AIM OF THE TASK.
After locating the line with "Ru(0001) fully covered" in the data that follows, return it and every later line exactly, up to and including the line with "Ru 3d5/2 XPS".

========================

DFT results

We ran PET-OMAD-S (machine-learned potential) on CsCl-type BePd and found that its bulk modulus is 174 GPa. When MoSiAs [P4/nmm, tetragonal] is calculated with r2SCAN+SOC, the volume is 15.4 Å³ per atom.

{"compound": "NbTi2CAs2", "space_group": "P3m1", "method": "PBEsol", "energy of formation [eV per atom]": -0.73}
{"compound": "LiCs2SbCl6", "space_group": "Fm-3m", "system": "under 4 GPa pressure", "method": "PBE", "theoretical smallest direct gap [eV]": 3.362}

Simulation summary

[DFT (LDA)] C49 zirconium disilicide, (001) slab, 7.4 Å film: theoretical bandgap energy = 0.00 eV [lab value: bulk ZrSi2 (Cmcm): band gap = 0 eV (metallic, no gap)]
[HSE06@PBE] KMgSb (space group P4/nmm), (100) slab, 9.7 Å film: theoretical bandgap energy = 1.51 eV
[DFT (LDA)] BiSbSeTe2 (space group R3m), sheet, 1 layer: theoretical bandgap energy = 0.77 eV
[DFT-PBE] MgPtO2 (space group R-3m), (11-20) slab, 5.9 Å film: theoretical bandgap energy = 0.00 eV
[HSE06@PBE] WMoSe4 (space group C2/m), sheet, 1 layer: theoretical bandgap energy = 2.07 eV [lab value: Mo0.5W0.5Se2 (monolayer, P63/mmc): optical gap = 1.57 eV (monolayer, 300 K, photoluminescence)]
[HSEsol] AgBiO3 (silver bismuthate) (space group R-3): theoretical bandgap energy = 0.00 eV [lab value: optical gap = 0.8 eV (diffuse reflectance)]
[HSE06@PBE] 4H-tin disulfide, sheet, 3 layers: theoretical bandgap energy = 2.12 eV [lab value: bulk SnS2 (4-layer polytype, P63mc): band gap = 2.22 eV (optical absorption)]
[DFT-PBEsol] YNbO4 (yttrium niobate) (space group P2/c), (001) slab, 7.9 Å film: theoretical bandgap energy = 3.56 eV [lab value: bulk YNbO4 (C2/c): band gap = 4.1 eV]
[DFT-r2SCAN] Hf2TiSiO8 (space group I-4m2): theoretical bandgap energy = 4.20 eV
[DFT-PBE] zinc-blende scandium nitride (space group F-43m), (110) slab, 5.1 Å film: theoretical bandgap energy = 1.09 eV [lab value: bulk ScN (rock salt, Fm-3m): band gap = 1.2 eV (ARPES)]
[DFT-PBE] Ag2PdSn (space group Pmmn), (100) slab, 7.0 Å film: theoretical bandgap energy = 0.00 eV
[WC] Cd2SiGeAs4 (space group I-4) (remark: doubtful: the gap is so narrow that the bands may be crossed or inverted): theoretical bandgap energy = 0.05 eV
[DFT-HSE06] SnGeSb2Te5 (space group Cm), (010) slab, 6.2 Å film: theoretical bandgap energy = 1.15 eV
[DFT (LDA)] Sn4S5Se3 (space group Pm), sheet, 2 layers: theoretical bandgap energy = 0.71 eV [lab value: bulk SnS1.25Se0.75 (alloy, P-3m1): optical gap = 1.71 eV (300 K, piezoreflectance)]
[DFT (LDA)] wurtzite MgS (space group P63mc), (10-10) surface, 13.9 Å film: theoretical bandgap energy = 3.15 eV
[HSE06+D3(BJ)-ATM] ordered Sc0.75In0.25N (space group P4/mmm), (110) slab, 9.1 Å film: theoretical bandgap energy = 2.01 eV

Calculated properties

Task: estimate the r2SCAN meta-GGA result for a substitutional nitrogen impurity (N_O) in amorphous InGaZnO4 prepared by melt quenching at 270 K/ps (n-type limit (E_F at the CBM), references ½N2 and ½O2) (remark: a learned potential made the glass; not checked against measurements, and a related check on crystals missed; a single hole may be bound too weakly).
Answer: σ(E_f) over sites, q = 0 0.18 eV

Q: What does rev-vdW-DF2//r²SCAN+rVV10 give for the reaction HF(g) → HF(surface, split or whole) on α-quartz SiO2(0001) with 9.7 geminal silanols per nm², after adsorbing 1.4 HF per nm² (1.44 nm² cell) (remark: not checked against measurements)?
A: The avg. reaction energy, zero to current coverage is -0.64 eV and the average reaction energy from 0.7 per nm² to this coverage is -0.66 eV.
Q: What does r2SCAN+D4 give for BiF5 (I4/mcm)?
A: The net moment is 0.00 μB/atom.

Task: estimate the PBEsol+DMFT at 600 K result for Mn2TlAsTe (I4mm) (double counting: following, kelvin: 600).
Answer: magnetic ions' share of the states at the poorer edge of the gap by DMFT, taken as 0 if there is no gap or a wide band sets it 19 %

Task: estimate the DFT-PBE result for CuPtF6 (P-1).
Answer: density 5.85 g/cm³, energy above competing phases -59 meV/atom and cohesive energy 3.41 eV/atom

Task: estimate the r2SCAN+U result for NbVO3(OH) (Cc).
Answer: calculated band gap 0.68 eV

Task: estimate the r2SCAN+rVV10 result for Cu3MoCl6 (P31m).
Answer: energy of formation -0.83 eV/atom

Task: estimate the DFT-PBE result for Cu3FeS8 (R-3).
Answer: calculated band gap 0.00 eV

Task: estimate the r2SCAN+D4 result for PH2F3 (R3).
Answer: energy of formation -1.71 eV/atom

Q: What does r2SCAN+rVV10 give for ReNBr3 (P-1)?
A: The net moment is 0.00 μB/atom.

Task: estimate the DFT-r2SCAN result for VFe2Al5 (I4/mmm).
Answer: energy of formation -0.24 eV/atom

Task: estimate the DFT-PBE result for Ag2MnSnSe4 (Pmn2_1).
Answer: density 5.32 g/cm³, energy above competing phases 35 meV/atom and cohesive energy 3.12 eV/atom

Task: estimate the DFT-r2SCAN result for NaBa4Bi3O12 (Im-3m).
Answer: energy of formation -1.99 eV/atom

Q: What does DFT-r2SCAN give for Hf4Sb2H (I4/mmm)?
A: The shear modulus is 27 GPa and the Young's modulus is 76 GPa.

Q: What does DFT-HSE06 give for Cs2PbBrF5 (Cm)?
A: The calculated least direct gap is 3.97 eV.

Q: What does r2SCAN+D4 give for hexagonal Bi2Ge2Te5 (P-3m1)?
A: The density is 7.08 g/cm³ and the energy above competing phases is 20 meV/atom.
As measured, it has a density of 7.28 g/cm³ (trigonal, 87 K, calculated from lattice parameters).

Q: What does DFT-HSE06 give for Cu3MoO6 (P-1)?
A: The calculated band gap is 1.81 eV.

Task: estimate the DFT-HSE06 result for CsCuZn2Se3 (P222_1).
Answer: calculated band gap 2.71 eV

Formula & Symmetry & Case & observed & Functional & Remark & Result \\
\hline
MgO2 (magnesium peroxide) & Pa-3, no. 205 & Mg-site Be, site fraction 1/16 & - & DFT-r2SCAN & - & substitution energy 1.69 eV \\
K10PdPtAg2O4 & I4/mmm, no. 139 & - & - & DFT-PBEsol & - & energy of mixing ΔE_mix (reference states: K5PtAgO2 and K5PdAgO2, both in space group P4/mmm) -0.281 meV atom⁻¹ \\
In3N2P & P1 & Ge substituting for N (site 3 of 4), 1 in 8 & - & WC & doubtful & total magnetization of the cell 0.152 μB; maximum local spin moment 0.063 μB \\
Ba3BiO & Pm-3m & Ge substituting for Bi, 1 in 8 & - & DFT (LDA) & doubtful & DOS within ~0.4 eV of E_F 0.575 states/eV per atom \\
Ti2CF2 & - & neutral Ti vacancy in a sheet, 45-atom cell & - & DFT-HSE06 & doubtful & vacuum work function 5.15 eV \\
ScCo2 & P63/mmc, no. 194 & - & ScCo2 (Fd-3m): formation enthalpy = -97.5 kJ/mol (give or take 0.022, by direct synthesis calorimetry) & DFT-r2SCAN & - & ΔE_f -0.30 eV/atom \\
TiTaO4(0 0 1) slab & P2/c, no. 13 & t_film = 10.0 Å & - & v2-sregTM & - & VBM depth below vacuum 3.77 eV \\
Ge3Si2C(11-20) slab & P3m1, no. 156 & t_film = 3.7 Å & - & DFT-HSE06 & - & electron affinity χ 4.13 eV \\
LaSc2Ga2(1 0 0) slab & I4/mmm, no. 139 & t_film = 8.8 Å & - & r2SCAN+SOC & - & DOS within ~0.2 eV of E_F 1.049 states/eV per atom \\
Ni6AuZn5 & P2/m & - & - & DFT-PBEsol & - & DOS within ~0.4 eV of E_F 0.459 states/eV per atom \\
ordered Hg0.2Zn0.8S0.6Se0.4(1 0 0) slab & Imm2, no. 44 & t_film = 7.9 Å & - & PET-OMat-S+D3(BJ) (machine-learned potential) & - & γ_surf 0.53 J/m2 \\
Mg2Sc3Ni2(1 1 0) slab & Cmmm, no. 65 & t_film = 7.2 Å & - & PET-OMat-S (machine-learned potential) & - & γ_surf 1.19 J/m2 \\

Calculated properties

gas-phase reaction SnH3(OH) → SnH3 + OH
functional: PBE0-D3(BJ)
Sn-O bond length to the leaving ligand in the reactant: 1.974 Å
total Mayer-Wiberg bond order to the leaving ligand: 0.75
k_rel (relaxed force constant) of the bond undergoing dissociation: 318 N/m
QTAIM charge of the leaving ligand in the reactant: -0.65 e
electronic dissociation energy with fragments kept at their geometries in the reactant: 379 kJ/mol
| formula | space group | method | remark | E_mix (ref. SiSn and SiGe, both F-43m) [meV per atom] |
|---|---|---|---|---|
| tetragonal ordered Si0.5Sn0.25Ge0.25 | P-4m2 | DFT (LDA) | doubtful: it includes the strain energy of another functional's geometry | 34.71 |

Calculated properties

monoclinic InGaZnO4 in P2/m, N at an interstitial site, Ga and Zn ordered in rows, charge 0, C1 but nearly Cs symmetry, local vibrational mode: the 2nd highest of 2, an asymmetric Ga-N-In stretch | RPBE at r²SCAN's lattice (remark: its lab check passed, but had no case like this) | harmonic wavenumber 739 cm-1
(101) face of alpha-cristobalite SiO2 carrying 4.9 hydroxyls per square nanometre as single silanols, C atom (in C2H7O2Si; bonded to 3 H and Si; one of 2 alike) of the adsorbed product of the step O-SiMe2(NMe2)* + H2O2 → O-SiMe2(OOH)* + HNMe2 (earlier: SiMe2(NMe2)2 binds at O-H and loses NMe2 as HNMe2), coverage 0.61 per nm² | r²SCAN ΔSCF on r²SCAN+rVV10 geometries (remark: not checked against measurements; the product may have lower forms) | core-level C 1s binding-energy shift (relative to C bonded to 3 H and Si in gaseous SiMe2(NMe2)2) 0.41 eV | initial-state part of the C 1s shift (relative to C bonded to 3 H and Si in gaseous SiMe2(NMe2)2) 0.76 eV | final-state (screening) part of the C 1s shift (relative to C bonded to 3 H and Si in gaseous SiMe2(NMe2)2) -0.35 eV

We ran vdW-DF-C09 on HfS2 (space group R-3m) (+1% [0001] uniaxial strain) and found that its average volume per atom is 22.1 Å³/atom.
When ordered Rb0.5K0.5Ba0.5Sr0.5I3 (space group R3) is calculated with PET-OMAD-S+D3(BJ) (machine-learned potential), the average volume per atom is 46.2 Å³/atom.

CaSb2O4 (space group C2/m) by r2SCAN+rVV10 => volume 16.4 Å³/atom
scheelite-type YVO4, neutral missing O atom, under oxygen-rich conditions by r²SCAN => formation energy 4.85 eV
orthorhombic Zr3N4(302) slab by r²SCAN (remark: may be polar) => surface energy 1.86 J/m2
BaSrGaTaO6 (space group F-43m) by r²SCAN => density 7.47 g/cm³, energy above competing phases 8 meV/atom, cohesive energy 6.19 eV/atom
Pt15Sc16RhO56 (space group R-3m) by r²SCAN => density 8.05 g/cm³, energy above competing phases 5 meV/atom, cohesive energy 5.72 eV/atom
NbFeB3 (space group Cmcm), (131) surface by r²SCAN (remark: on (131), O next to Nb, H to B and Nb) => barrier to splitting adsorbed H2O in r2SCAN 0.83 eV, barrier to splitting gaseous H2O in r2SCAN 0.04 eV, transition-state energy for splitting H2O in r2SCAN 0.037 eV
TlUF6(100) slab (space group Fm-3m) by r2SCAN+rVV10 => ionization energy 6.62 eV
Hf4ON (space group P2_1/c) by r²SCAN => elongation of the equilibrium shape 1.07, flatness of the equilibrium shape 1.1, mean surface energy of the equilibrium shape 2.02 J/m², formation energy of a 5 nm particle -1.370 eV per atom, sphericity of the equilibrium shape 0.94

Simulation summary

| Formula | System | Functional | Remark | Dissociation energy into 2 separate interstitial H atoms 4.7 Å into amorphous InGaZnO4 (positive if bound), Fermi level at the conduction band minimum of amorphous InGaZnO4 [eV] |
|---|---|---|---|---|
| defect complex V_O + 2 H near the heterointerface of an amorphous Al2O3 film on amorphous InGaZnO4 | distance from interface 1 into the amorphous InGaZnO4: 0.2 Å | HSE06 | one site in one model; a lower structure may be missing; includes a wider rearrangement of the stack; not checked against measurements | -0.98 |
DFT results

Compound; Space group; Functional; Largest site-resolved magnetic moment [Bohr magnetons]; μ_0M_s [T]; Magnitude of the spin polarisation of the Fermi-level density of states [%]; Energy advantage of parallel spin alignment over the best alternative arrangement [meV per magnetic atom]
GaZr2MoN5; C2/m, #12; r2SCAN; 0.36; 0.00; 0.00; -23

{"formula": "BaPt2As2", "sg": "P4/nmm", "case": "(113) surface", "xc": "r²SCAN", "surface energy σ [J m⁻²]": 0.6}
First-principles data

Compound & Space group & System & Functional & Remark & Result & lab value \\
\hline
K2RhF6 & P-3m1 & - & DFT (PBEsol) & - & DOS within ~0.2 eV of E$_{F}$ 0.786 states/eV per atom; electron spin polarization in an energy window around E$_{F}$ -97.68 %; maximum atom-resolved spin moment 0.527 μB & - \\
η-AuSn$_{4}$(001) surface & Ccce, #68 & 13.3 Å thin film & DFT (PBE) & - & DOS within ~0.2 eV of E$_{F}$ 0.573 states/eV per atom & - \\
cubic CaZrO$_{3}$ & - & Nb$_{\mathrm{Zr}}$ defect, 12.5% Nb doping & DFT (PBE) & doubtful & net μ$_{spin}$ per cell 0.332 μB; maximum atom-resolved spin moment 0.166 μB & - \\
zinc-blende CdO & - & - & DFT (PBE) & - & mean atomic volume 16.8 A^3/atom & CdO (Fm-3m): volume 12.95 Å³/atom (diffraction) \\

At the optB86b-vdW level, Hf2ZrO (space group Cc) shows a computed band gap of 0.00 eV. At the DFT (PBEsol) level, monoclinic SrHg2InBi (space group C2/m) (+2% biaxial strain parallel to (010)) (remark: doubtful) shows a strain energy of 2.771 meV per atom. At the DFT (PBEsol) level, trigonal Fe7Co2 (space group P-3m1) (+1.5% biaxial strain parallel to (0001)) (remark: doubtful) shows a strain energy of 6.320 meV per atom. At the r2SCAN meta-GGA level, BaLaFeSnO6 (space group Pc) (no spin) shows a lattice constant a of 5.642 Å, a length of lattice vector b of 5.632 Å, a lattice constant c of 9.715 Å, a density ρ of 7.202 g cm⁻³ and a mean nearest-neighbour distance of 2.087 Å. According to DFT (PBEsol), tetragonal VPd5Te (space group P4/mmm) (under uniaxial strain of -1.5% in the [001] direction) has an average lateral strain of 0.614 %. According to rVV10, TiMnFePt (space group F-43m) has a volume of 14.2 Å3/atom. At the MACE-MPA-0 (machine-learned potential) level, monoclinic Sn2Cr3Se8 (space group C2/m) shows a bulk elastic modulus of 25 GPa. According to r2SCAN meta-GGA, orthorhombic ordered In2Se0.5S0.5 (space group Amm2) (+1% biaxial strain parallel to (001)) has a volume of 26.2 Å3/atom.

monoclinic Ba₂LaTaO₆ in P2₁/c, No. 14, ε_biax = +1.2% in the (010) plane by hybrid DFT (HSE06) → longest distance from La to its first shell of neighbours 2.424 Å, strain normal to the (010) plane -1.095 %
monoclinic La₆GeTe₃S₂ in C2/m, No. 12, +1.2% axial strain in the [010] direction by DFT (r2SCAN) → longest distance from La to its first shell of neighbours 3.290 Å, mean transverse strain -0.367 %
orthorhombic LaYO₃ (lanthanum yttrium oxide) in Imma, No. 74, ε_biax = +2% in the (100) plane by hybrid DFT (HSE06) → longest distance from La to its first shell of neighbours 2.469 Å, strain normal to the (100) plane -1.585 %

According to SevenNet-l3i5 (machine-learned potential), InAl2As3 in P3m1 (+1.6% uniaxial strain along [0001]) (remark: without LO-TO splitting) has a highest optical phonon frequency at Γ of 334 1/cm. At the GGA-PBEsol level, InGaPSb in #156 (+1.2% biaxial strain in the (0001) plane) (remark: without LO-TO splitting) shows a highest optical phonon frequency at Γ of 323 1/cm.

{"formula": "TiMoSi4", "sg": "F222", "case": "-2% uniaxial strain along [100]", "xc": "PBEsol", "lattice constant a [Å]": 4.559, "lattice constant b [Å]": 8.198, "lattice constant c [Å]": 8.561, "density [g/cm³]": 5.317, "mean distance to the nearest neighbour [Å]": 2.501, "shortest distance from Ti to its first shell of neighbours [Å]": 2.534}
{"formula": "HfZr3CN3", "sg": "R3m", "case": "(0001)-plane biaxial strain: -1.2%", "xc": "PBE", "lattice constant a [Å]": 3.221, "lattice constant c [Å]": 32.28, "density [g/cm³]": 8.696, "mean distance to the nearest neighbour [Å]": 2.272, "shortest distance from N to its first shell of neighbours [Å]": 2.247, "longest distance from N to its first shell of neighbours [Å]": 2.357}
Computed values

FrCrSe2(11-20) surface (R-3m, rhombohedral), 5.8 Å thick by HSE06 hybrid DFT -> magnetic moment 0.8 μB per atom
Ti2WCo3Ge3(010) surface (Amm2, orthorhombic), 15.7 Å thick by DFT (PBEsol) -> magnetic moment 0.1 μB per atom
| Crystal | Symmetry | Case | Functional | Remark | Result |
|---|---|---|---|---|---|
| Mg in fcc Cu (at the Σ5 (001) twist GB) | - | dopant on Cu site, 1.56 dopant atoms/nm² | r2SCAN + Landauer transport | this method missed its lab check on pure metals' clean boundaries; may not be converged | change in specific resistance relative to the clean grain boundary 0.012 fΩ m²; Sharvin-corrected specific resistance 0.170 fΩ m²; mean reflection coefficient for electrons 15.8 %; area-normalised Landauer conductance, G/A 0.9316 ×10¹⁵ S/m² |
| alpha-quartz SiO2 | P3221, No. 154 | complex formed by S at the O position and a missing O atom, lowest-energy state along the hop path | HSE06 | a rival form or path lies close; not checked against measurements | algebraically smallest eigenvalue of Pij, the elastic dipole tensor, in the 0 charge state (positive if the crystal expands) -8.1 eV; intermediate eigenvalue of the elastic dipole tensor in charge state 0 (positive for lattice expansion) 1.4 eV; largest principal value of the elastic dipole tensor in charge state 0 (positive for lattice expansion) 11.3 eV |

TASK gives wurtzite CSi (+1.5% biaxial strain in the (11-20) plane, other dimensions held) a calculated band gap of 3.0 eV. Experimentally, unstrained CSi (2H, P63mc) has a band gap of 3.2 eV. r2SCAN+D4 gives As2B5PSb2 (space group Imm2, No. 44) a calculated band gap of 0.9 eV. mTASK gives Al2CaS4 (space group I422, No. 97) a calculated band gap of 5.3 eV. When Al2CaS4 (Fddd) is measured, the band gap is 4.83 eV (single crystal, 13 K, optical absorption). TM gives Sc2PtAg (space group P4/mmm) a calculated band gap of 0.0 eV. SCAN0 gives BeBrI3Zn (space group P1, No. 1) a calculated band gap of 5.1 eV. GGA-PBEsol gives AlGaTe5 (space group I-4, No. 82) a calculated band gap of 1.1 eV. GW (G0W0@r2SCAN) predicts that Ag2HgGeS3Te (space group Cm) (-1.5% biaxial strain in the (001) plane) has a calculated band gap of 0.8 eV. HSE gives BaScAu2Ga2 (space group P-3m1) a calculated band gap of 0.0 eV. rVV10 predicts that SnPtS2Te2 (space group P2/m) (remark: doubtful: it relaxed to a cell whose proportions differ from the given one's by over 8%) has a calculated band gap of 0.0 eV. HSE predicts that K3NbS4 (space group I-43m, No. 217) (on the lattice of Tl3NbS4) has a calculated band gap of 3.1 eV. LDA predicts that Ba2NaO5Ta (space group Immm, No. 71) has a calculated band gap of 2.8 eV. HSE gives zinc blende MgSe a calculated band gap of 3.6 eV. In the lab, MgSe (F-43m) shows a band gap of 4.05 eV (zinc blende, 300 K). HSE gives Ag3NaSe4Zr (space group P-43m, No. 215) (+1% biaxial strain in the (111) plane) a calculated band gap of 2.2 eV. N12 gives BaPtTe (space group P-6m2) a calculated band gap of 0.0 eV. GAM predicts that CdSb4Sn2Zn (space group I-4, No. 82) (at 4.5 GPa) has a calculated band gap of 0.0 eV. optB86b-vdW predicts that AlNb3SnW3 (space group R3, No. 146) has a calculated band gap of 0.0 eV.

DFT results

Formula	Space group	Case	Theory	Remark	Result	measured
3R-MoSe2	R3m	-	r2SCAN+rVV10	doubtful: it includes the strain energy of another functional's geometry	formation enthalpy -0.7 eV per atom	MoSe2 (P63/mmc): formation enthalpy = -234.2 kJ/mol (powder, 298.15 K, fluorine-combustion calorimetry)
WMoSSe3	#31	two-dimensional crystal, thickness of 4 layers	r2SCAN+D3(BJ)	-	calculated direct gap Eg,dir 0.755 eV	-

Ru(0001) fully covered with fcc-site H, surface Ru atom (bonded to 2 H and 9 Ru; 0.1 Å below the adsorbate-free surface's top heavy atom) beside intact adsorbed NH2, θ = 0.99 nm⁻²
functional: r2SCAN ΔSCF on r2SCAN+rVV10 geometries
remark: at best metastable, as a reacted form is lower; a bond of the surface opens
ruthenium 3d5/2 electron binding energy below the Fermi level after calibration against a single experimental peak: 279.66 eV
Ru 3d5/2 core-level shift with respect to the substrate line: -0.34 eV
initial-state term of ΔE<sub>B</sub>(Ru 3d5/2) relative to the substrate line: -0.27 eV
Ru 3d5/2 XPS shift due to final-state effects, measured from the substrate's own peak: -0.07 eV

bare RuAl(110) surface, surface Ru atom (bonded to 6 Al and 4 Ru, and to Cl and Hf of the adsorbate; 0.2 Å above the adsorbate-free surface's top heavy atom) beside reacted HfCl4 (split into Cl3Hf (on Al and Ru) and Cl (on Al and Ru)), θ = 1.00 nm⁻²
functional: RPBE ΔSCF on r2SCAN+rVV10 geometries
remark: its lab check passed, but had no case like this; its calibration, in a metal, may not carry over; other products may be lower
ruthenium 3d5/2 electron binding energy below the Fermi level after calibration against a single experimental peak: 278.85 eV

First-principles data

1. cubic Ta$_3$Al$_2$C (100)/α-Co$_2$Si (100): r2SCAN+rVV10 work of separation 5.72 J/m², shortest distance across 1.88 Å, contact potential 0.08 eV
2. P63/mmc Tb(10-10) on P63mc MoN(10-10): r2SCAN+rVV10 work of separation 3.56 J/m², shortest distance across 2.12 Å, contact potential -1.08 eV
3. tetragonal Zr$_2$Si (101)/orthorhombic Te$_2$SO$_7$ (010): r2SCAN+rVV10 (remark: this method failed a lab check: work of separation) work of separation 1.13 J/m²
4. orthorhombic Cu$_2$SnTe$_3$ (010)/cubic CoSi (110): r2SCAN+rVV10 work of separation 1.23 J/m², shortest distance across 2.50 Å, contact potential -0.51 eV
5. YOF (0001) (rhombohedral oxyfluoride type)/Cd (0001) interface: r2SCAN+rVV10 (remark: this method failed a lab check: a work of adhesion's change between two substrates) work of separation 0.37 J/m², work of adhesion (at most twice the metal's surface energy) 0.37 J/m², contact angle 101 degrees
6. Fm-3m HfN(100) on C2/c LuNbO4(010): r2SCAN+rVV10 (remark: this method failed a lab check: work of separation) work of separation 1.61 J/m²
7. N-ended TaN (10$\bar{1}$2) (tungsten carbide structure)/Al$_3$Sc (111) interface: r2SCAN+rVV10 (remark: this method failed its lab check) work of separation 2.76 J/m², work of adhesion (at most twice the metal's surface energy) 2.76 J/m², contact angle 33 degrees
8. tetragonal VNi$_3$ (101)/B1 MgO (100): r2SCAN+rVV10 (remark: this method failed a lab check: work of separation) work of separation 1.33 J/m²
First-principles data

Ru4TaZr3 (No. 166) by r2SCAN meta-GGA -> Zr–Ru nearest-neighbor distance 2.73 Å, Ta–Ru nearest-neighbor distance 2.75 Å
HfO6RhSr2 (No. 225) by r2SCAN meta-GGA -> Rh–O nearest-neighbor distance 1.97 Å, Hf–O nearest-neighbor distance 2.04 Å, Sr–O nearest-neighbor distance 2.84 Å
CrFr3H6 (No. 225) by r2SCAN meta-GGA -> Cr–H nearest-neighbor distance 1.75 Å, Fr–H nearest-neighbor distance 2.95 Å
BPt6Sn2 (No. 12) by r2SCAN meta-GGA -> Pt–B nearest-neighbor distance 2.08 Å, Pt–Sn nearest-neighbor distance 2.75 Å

========================

EXPECTED OUTPUT.
Ru(0001) fully covered with fcc-site H, surface Ru atom (bonded to 2 H and 9 Ru; 0.1 Å below the adsorbate-free surface's top heavy atom) beside intact adsorbed NH2, θ = 0.99 nm⁻²
functional: r2SCAN ΔSCF on r2SCAN+rVV10 geometries
remark: at best metastable, as a reacted form is lower; a bond of the surface opens
ruthenium 3d5/2 electron binding energy below the Fermi level after calibration against a single experimental peak: 279.66 eV
Ru 3d5/2 core-level shift with respect to the substrate line: -0.34 eV
initial-state term of ΔE<sub>B</sub>(Ru 3d5/2) relative to the substrate line: -0.27 eV
Ru 3d5/2 XPS shift due to final-state effects, measured from the substrate's own peak: -0.07 eV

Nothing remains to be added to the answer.